◆ ACTIVITY:
List the three things that are described as "evaporated" in the journal page about memories and 9/11 below.

◆ PASSAGE:
?

Log in

Previous 10 | Next 10

Nov. 10th, 2010

Writer's Block: You must remember this

How do memories influence the decisions you make? Is it better to embrace memories, even the painful ones, or cast them off?

"Better by far you should forget and smile/Than that you should remember and be sad." Rossetti's words express a very tempting state of mind. I've often found myself inclined to take my memory, give it a good rinse in the Lethe, and hang it out to dry of all memories. All guilt, all remorse, and lost possibilities evaporated. Yet if I were to lose these, and I recognize this fully, I would lose all objective experience which led to the formation of who I have become today. I am not entirely a creature of multiple circumstances summed up. Nevertheless, in the world of free will which we inhabit, the choices we make are more or less exclusive - they shut other doors, if not all doors. Were these doors not shut but continually opened again, then we should never be able to make out a path for ourselves. Consequence is essential to the human condition.

Sep. 14th, 2010

9/11 - Paradigm Shifted

Here is an entry I sent in for the J & C for their reflection on 9/11 that somehow got lost in the mail. I post it here for your reflection.

*********************************************************************************************************************************************************

It was SAT week at Frankfort High School. We were just finishing the first section of the day when our teacher interrupted to announce that the Twin Towers had been attacked.
      I don't believe there was a student in the classroom who ever took her seriously. She was a mousey little woman who sneezed like a dying kazoo. In all her earnestness, we still couldn't help but think it was a strange practical joke. Yet as soon as we left school, we knew that to say this was no joke was the understatement of the century.

◆ INFORMATION PROVIDED:
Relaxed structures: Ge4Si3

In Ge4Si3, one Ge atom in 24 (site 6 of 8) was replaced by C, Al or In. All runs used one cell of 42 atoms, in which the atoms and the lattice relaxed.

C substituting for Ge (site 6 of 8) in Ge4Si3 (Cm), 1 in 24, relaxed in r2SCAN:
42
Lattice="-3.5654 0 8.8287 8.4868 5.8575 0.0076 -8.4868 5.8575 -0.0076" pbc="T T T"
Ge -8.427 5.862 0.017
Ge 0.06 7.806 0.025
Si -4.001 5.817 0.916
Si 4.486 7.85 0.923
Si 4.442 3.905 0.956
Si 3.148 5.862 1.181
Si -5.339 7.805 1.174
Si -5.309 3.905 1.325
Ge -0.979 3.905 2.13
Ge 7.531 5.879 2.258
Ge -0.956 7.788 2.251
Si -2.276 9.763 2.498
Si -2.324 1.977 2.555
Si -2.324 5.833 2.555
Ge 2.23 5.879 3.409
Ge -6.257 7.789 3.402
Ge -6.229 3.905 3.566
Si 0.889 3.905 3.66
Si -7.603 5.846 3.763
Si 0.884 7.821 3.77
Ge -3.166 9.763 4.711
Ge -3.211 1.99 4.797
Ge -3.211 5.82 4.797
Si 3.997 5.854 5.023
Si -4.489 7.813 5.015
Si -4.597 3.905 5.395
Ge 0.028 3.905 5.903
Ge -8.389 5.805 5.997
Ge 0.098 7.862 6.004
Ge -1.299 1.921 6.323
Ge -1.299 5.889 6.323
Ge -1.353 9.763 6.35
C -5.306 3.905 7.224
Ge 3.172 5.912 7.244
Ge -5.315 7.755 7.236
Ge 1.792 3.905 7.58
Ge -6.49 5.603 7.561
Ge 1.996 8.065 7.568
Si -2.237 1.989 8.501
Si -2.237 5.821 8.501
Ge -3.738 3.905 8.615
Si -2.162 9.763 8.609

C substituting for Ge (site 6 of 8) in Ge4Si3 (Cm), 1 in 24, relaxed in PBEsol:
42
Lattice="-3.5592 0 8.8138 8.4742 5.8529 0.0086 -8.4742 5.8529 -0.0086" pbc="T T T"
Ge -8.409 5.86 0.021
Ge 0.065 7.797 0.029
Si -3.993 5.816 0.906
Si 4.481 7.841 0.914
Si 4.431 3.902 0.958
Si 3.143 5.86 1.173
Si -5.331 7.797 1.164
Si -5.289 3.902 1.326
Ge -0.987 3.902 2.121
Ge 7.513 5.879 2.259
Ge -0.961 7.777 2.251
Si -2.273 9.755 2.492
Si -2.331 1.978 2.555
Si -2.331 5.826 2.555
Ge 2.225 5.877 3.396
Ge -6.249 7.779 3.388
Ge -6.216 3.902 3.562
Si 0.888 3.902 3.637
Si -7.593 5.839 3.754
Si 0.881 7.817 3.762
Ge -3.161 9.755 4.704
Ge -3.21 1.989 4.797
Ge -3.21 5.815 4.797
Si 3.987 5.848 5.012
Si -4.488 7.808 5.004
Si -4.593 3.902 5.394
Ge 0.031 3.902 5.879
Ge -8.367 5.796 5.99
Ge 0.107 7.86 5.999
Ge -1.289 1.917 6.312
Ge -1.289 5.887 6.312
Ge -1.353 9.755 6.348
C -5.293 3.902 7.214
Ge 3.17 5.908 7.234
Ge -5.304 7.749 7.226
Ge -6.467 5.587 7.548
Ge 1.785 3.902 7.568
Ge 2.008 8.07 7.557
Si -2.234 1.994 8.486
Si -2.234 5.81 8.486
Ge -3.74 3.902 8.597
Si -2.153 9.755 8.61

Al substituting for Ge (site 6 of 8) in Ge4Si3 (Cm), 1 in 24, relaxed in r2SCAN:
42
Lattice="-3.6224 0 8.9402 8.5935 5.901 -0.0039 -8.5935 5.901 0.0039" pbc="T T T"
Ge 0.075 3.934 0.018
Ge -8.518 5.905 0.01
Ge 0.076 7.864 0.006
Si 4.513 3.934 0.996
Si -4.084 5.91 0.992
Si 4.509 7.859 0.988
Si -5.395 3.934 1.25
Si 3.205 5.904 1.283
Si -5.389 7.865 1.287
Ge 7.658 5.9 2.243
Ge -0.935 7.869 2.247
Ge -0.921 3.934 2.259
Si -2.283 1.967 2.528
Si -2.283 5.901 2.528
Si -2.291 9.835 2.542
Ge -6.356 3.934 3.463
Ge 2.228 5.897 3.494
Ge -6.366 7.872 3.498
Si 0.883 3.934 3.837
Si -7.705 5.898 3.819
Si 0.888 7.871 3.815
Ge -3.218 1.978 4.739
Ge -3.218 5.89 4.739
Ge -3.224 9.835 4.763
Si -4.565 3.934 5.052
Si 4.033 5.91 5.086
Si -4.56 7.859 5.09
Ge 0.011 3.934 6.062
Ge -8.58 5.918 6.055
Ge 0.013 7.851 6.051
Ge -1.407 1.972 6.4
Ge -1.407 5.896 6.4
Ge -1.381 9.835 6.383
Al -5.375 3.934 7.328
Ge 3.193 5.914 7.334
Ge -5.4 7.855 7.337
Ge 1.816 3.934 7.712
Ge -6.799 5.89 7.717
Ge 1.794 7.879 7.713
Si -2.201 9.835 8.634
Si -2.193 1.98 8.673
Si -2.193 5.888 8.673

◆ ANSWER:
All guilt, all remorse, and lost possibilities are described as evaporated.